Nearby, another group of tourists haggle over the price of nylon songet fabric, “Don’t you have better quality than this?” they ask, as the trader exercises her limited Mandarin in the hope of making a sale.
And so the bartering and haggling goes on across Ubud’s market, made up of Blocks A, B and C, as it has done for years. But here in Block A there is a new note of desperation in the traders’ voices. This is their last week doing business on the busy corner of Monkey Forest and Ubud High Street, the very heart of this tourist town, and they need to turn over every penny they can.
By Aug. 13, Block A of the Ubud market, this two-story warren of life and color, this dynamic hive of cross cultures, will be closed until January next year.
More than 500 Block A traders will be moved temporarily to a new market space in Singakerta, a sterile, cream tiled, white-walled space of 1.3 hectares under a corrugated iron roof.
This new market that cost $1.7 million looks more like Olympic-quality horse stables than a traditional market; it is also several kilometers from Ubud.
Moving: This stallholder in the Ubud market’s Block A section will soon be packing up for the temporary move to Singakerta during the Ubud market’s redevelopment.

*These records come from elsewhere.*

Relaxed point defects in Ag2SnSe3 (Cc)

Each is one defect in a periodic cell, named by the atoms that it adds and removes. Nearby atoms may have rearranged, and its site needn't be the most stable one. Unless it was free, the lattice is the bulk crystal's, which may come from another functional.

Ag in place of one Se atom (Ag49Se71Sn24, charge -1), loosely relaxed in r2SCAN+rVV10:
144
Lattice="11.0062 -6.3628 0.1122 11.0062 6.3628 0.1122 -2.5255 0 27.3793" pbc="T T T"
Sn 3.487 -1.006 0.239
Sn 10.827 -1.066 0.26
Sn 18.152 -1.088 0.425
Ag 7.306 -3.101 0.72
Se 2.154 1.071 0.685
Se 9.549 1.065 0.654
Se 16.892 1.074 0.677
Ag 14.712 -3.189 0.816
Ag 11.152 3.101 0.852
Se 5.969 -0.855 1.093
Se 13.321 -0.906 1.063
Se 9.861 -3.183 1.204
Se 9.66 5.347 1.172
Se 6.229 3.157 1.325
Se 13.66 3.232 1.418
Ag 2.623 1.51 3.157
Ag 9.763 1.457 3.187
Ag 17.175 1.636 3.17
Sn 5.974 -0.658 3.738
Sn 13.361 -0.574 3.692
Ag 9.78 -2.679 3.833
Sn 9.607 5.679 3.794
Ag 5.804 3.53 4.017
Ag 13.296 3.782 4.067
Se 15.809 -0.428 4.281
Se 8.438 -4.901 4.375
Se 12.337 -2.801 4.405
Se 8.413 -0.559 4.369
Se 12.07 1.451 4.445
Se 4.869 -2.906 4.543
Se 0.99 -0.352 4.548
Se 8.515 3.414 4.566
Se 4.697 1.276 4.697
Ag 15.93 -1.286 6.703
Ag 12.266 4.534 6.751
Ag 8.587 -0.943 6.947
Ag 19.153 0.944 6.969
Ag 12.575 1.237 7.022
Sn 11.949 -3.119 7.08
Sn 5.042 -2.954 7.218
Sn 8.583 3.32 7.227
Ag 11.087 -5.677 7.344
Ag 4.58 1.096 7.398
Se 11.048 -0.804 7.723
Se 7.466 -3.103 7.867
Se 14.437 -3.003 7.878
Se 3.45 -1.138 7.957
Se 14.982 1.109 7.999
Se 7.238 1.195 7.953
Se 18.19 -1.085 8.086
Se 10.881 2.981 8.177
Sn 10.947 -5.612 10.119
Ag 10.49 -1.324 10.193
Ag 7.696 -3.067 10.5
Ag 14.658 -3.053 10.48
Sn 7.219 1.199 10.586
Sn 14.567 1.16 10.623
Ag 3.523 -1.097 10.651
Ag 18.015 -1.111 10.737
Ag 11.018 3.283 10.837
Se 6.137 -1.039 10.98
Se 13.207 -0.912 10.988
Se 2.373 1.142 11.281
Se 9.562 5.321 11.319
Se 10.009 -3.537 11.377
Se 9.716 0.995 11.394
Se 17.076 1.256 11.479
Se 5.951 3.106 11.604
Se 13.429 3.131 11.675
Ag 13.06 -1.253 13.496
Ag 5.65 -1.125 13.492
Sn 2.136 1.023 13.843
Ag 9.216 5.205 13.86
Ag 9.901 -3.226 13.996
Sn 9.441 0.936 14.016
Sn 16.796 1.108 14.087
Se 0.89 -1.127 14.272
Ag 6.122 3.179 14.3
Se 8.253 -1.236 14.434
Ag 13.336 3.046 14.4
Se 15.591 -1.067 14.467
Se 8.277 -5.276 14.824
Se 11.941 0.835 14.84
Se 4.628 0.973 14.767
Se 4.833 -3.138 14.949
Se 12.279 -3.213 15.015
Se 8.565 3.045 15.1
Ag 1.357 -1.602 16.716
Ag 8.712 -1.582 16.904
Ag 16.012 -1.574 16.932
Sn 8.278 -5.613 17.429
Sn 4.611 0.727 17.374
Sn 11.957 0.719 17.466
Ag 4.49 -3.481 17.626
Ag 11.808 -3.494 17.666
Se -0.251 0.486 17.722
Ag 8.163 2.802 17.771
Se 7.057 0.443 17.92
Se 14.432 0.512 17.922
Se 7.17 -3.359 18.237
Se 10.866 2.999 18.246
Se 14.521 -3.361 18.283
Se 3.345 -1.226 18.315
Se 18.069 -1.25 18.456
Se 10.737 -1.242 18.451
Ag 11.081 -5.098 20.219
Ag 7.339 1.325 20.286
Ag 14.706 1.299 20.314
Sn 3.72 3.052 20.81
Sn 7.36 -3.345 20.865
Sn 11.052 3.038 20.884
Ag 3.756 -0.927 20.951
Ag 11.072 -0.976 21.112
Ag 18.427 -0.922 21.095
Se 9.792 -3.253 21.525
Se 6.303 -1.052 21.608
Se 2.272 1.129 21.553
Se 9.608 1.119 21.637
Se 6.121 3.2 21.57
Se 13.465 3.182 21.59
Se 9.969 5.319 21.643
Se 13.633 -1.036 21.707
Se 16.923 1.108 21.743
Ag 10.028 -3.317 24.113
Sn 6.015 -1.216 24.218
Ag 2.053 1.138 24.176
Ag 6.362 2.927 24.168
Ag 13.689 2.977 24.175
Sn 13.379 -1.169 24.33
Ag 9.387 1.179 24.253
Sn 9.699 5.185 24.265
Ag 16.836 1.053 24.392
Se 4.749 0.926 24.6
Se 8.502 -5.373 24.7
Se 12.097 0.971 24.686
Se 1.203 -1.217 24.998
Se 8.531 -1.196 25.022
Se 15.889 -1.274 25.184
Se 4.882 -3.148 25.344
Se 12.209 -3.091 25.449
Se 8.557 3.293 25.461
Ag 4.44 1.244 27.103
Ag 8.027 -5.27 27.205
Ag 11.739 1.251 27.205

Ag in place of one Se atom (Ag49Se71Sn24, charge -3), relaxed in r2SCAN+rVV10:
144
Lattice="11.0062 -6.3628 0.1122 11.0062 6.3628 0.1122 -2.5255 0 27.3793" pbc="T T T"
Sn 10.749 -1.002 0.335
Sn 17.971 -1.009 0.271
Sn 3.417 -1.002 0.384
Ag 7.282 -3.162 0.691
Se 9.562 1.173 0.744
Ag 14.48 -3.258 0.836
Se 16.715 1.131 0.783
Se 1.989 0.996 0.92
Ag 10.999 3.351 0.941
Se 9.361 5.422 0.93
Se 9.829 -3.19 1.145
Se 5.941 -0.893 1.131
Se 13.255 -0.88 1.082
Se 6.011 3.256 1.23
Se 13.509 3.289 1.58
Ag 17.818 1.29 3.105
Ag 9.645 1.423 3.331
Ag 2.876 1.521 3.288
Sn 10.447 5.404 3.602
Sn 13.409 -0.57 3.731
Ag 9.796 -3.047 3.833
Sn 6.125 -0.74 3.788
Ag 17.063 -2.583 4.012
Se 8.578 -0.803 4.308
Se 15.855 -0.289 4.34
Se 12.395 -2.817 4.404
Se 12.092 1.458 4.422
Ag 13.451 3.739 4.396
Se 5.104 -3.045 4.516
Se 19.88 0.998 4.552
Se 5.078 1.383 4.645
Se 8.628 3.485 4.599
Se 1.546 -0.245 5.107
Ag 16 -1.46 6.629
Ag 8.554 -0.652 6.932
Ag 3.839 0.858 6.934
Ag 12.723 1.266 6.966
Ag 12.256 4.286 6.985
Sn 11.883 -3.059 7.077
Ag 19.511 0.944 7.09
Sn 5.195 -3.025 7.169
Sn 8.542 3.28 7.16
Ag 11.43 -5.719 7.473
Se 7.653 -3.057 7.706
Se 11.058 -0.698 7.68
Se 14.417 -3.092 7.819
Se 7.031 1.265 7.909
Se 18.239 -1.06 8.04
Se 15.111 1.033 7.979
Se 3.575 -1.367 8.136
Se 10.757 2.721 8.224
Sn 11.019 -5.553 10.156
Ag 10.632 -1.262 10.156
Ag 7.768 -3.29 10.267
Ag 14.801 -3.049 10.381
Sn 7.264 1.138 10.5
Ag 17.989 -1.209 10.646
Sn 14.601 1.178 10.564
Ag 11.036 3.421 10.756
Ag 3.757 -1.08 10.851
Se 6.351 -1.147 11.026
Se 13.306 -0.936 10.971
Se 2.469 1.142 11.295
Se 9.547 5.413 11.313
Se 10.067 -3.456 11.36
Se 9.774 1.054 11.37
Se 17.112 1.208 11.447
Se 6.008 3.015 11.61
Se 13.443 3.136 11.635
Ag 13.038 -1.248 13.475
Ag 5.664 -1.123 13.489
Sn 2.176 1.029 13.843
Ag 9.235 5.175 13.844
Ag 9.912 -3.253 13.974
Sn 9.453 0.926 13.961
Sn 16.82 1.104 14.046
Se 0.913 -1.111 14.286
Ag 13.367 3.061 14.34
Ag 6.15 3.185 14.302
Se 8.279 -1.24 14.44
Se 15.602 -1.071 14.419
Se 8.294 -5.297 14.814
Se 11.957 0.856 14.804
Se 4.659 0.966 14.791
Se 4.855 -3.153 14.938
Se 12.296 -3.213 15.012
Se 8.593 3.02 15.099
Ag 1.386 -1.607 16.721
Ag 8.686 -1.564 16.914
Ag 16.015 -1.568 16.881
Sn 8.264 -5.598 17.423
Sn 4.608 0.732 17.396
Sn 11.956 0.717 17.428
Ag 4.437 -3.447 17.601
Ag 11.837 -3.522 17.661
Se -0.267 0.482 17.721
Ag 8.169 2.817 17.774
Se 7.054 0.46 17.947
Se 14.427 0.519 17.899
Se 7.135 -3.347 18.218
Se 10.875 2.993 18.235
Se 14.531 -3.349 18.288
Se 10.752 -1.257 18.402
Se 3.333 -1.205 18.364
Se 18.053 -1.243 18.446
Ag 11.058 -5.116 20.227
Ag 14.703 1.28 20.303
Ag 7.227 1.398 20.292
Sn 3.645 3.091 20.827
Sn 7.297 -3.308 20.855
Sn 11.026 3.049 20.882
Ag 3.675 -0.954 21.031
Ag 10.893 -0.926 21.066
Ag 18.396 -0.912 21.093
Se 9.735 -3.246 21.48
Se 6.246 -1.022 21.635
Se 13.479 -1.015 21.62
Se 2.234 1.147 21.585
Se 9.515 1.18 21.624
Se 13.43 3.128 21.628
Se 6.035 3.245 21.62
Se 9.947 5.315 21.649
Se 16.901 1.126 21.747
Ag 9.924 -3.185 24.069
Ag 2.029 1.214 24.226
Ag 6.313 2.966 24.237
Ag 13.514 3.109 24.249
Sn 5.936 -1.173 24.261
Sn 13.209 -1.105 24.258
Ag 9.319 1.205 24.25
Sn 9.665 5.2 24.295
Ag 16.847 1.059 24.437
Se 8.5 -5.329 24.621
Se 4.696 0.97 24.718
Se 11.991 1.045 24.764
Se 15.689 -1.222 25.021
Se 1.135 -1.115 25.105
Se 8.435 -1.134 25.06
Se 4.796 -3.143 25.31
Se 12.086 -3.026 25.433
Se 8.524 3.311 25.488
Ag 7.928 -5.278 27.111
Ag 4.462 1.254 27.273
Ag 11.587 1.368 27.303

Ag in place of one Sn atom (Ag49Se72Sn23, charge -3), loosely relaxed in r2SCAN+rVV10:
144
Lattice="11.0062 -6.3628 0.1122 11.0062 6.3628 0.1122 -2.5255 0 27.3793" pbc="T T T"
Sn 3.424 -1.126 0.224
Sn 10.764 -1.131 0.284
Sn 18.122 -1.112 0.381
Se 2.185 1.033 0.604
Se 9.525 1.036 0.631
Ag 7.358 -3.181 0.702
Se 16.864 1.041 0.723
Ag 14.744 -3.226 0.797
Ag 11.04 3.163 0.823
Se 5.905 -0.967 1.074
Se 13.237 -1.025 1.16
Se 9.586 5.388 1.151
Se 9.863 -3.238 1.341
Se 6.243 3.121 1.307
Se 13.561 3.123 1.402
Ag 2.61 1.526 3.081
Ag 9.929 1.504 3.118
Ag 17.313 1.543 3.194
Sn 5.891 -0.757 3.717
Sn 13.229 -0.767 3.794
Sn 9.564 5.595 3.792
Ag 5.819 3.436 4.026
Ag 9.456 -2.94 4.056
Se 8.374 -0.559 4.128
Se 1.036 -0.546 4.093
Se 15.717 -0.549 4.142
Ag 13.124 3.448 4.122
Se 12.141 -3.022 4.568
Se 8.504 3.317 4.561
Se 15.822 3.341 4.591
Se 4.638 1.198 4.672
Se 11.96 1.193 4.717
Se 19.292 1.187 4.826
Ag 8.727 -1.232 6.556
Ag 16.01 -1.24 6.565
Ag 12.303 5.143 6.653
Sn 4.985 -3.033 7.148
Sn 12.309 -3.045 7.236
Sn 8.67 3.312 7.233
Ag 4.963 0.978 7.382
Ag 12.338 0.982 7.417
Ag 19.618 0.98 7.547
Se 7.405 -3.079 7.845
Se 11.191 -5.279 7.949
Se 14.739 -3.086 7.88
Se 3.544 -1.124 7.925
Se 7.548 1.052 7.94
Se 11.085 3.244 7.948
Se 10.903 -1.107 8.004
Se 18.198 -1.135 8.023
Se 14.919 1.059 7.953
Ag 14.686 -3.286 10.497
Ag 7.489 -2.954 10.462
Sn 11.034 -5.126 10.637
Ag 3.237 -1.083 10.557
Sn 7.251 1.174 10.583
Sn 14.627 1.192 10.623
Ag 11.328 3.522 10.588
Ag 18.038 -1.112 10.69
Ag 10.806 -0.975 10.735
Se 9.67 5.494 10.941
Se 13.452 -1.001 11.001
Se 5.966 -0.927 11.051
Se 17.142 1.22 11.441
Se 9.767 1.342 11.388
Se 2.345 1.152 11.485
Se 9.766 -3.176 11.609
Se 6.017 3.122 11.554
Se 13.506 3.087 11.842
Ag 13.108 -1.211 13.513
Ag 9.309 5.188 13.487
Ag 5.644 -0.62 13.609
Sn 9.491 1.155 14.019
Sn 16.904 1.06 14.07
Ag 1.429 0.998 14.186
Se 11.838 4.919 14.205
Se 8.225 -0.994 14.348
Ag 5.882 2.798 14.266
Ag 9.802 -3.085 14.376
Se 15.689 -1.103 14.424
Se 8.413 -5.36 14.747
Ag 13.648 3.153 14.66
Se 5.181 -3.038 14.812
Se 11.971 0.955 14.835
Se 4.178 1.017 14.878
Se 8.357 3.212 14.91
Se 12.219 -2.986 15.102
Ag 1.55 -1.321 16.478
Ag 8.731 -1.561 16.808
Ag 15.92 -1.593 16.927
Ag 4.325 -3.406 17.306
Sn 4.709 0.754 17.329
Sn 8.346 -5.628 17.351
Sn 11.935 0.794 17.443
Ag 11.708 -3.379 17.622
Ag 8.35 2.81 17.576
Se -0.193 0.53 17.749
Se 7.163 0.511 17.931
Se 14.424 0.556 17.857
Se 7.17 -3.369 18.125
Se 3.488 2.981 18.189
Se 10.969 3.135 18.235
Se 18.114 -1.279 18.318
Se 3.396 -1.181 18.296
Se 10.682 -1.117 18.475
Ag 11.074 -4.964 20.205
Ag 14.736 1.366 20.221
Ag 7.283 1.336 20.312
Sn 7.377 -3.32 20.744
Sn 3.722 3.051 20.784
Ag 3.675 -0.952 20.921
Ag 18.465 -0.913 20.903
Sn 11.026 3.03 20.852
Ag 11.089 -0.874 21.101
Se 9.774 -3.163 21.533
Se 6.253 -1.062 21.566
Se 2.263 1.147 21.569
Se 16.959 1.11 21.632
Se 13.435 3.134 21.609
Se 6.117 3.261 21.564
Se 9.972 5.333 21.621
Se 13.639 -1.028 21.691
Se 9.566 1.155 21.679
Ag 9.983 -3.443 24.107
Ag 6.354 2.882 24.132
Sn 5.998 -1.257 24.168
Ag 2.046 1.077 24.188
Ag 13.648 2.929 24.186
Sn 9.657 5.143 24.22
Sn 13.345 -1.219 24.286
Ag 16.726 1.041 24.254
Ag 9.393 1.084 24.307
Se 4.747 0.888 24.615
Se 8.403 -5.446 24.688
Se 12.086 0.911 24.764
Se 1.159 -1.273 24.988
Se 8.502 -1.285 25.051
Se 15.852 -1.294 25.146
Se 4.868 -3.179 25.333
Se 12.175 -3.135 25.425
Se 8.536 3.243 25.435
Ag 4.391 1.14 27.131
Ag 8.069 -5.229 27.209
Ag 11.712 1.1 27.287

Ag in place of one Sn atom (Ag49Se72Sn23, charge -2, atomic moments summing to 0.7 μB), relaxed in r2SCAN+rVV10:
144
Lattice="11.0062 -6.3628 0.1122 11.0062 6.3628 0.1122 -2.5255 0 27.3793" pbc="T T T"
Sn 3.42 -1.13 0.224
Sn 10.757 -1.136 0.289
Sn 18.111 -1.123 0.378
Se 2.183 1.029 0.582
Se 9.528 1.033 0.625
Ag 7.369 -3.188 0.716
Se 16.865 1.036 0.707
Ag 14.736 -3.223 0.798
Ag 11.054 3.152 0.828
Se 5.903 -0.982 1.066
Se 9.581 5.37 1.131
Se 13.235 -1.019 1.152
Se 9.877 -3.252 1.332
Se 6.237 3.11 1.299
Se 13.573 3.111 1.393
Ag 2.597 1.531 3.061
Ag 9.901 1.517 3.114
Ag 17.29 1.541 3.178
Sn 5.887 -0.754 3.702
Sn 13.221 -0.759 3.786
Sn 9.559 5.597 3.767
Ag 9.466 -2.941 4.039
Ag 5.79 3.437 3.991
Se 8.369 -0.565 4.103
Se 1.03 -0.549 4.067
Ag 13.118 3.441 4.091
Se 15.705 -0.543 4.15
Se 8.484 3.326 4.534
Se 12.142 -3.023 4.557
Se 4.627 1.194 4.649
Se 15.815 3.343 4.57
Se 11.943 1.195 4.697
Se 19.287 1.189 4.787
Ag 8.719 -1.254 6.522
Ag 16.011 -1.271 6.566
Ag 12.327 5.126 6.614
Sn 4.988 -3.014 7.119
Sn 12.319 -3.043 7.225
Sn 8.672 3.307 7.202
Ag 4.986 0.983 7.347
Ag 12.345 0.975 7.378
Ag 19.632 0.98 7.489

And this is what is spooking market stall holders, many who have had to take enormous bank loans of $30,000 for kiosk holders and $5,000 for stall holders to fund the Ubud market redevelopment — yes, it is the traders footing the bill for the $1.8 million makeover of their market. Their nervous calls of “where will the customers come from after the move?” still to be answered.
For the past 20 years, Ibu Gusti Made Darmi has run her kiosk in Block A of the market. At 55 years old, Gusti should be preparing for retirement, looking forward to some well-earned down time from haggling over the price of sarongs, Kalimantan woven bags and more. Instead she is up to her neck in debt with the banks and is being told to evacuate her kiosk in the middle of the foreign tourist high season and a fortnight before the Balinese holiday of Galungan and the Islamic Idul Fitri holiday, a period that would normally be a trifecta of roaring trade.
“We have asked to hold the move until after Galungan. The Singakerta market is new and no one knows about it. I want to move as I know the new market will be better, but I please ask the government to wait until after August when there are lots of tourists in town. Guests will have to go to Singakerta so that makes life hard. If we sell nothing in a day where will we get an income — we could go bankrupt if people don’t go to the Singakerta market. There is nothing there, no tourists, no hotels or restaurants. I want to see the redevelopment here, but after the holidays, not now,” says a deeply concerned Gusti.
Nearby is sarong dealer Desak Nyoman Rai, who has been running her tiny market stall for the past 25 years. In that time she has put two kids through school and university and is proud of her achievements. Until the redevelopment bill of $5,000 for her tiny stall space came in, Desak was doing ok, both her kids have good jobs and life was growing easier.
“My husband doesn’t have a job, so I am the one bringing in an income and I now have a Rp 50 million bank debt. I am extremely worried about the future. I am not happy at all to be going to Singakerta this week. All of us here are very unhappy, we don’t want to move before Galungan and we need to make money for the holidays — after Galungan it would be ok to move, but before then it’s a disaster. But we have not been given a choice by the government over this redevelopment and the move to Singakerta. Is the government crazy?” says Desak.
The lack of choice on Ubud market’s Block A development for 208 stall and 76 kiosk holders is not limited to the time frame of moving to Singakerta. Traders are also deeply dissatisfied with the design of the new market space, according to Ubud market head, Wayan Rojana.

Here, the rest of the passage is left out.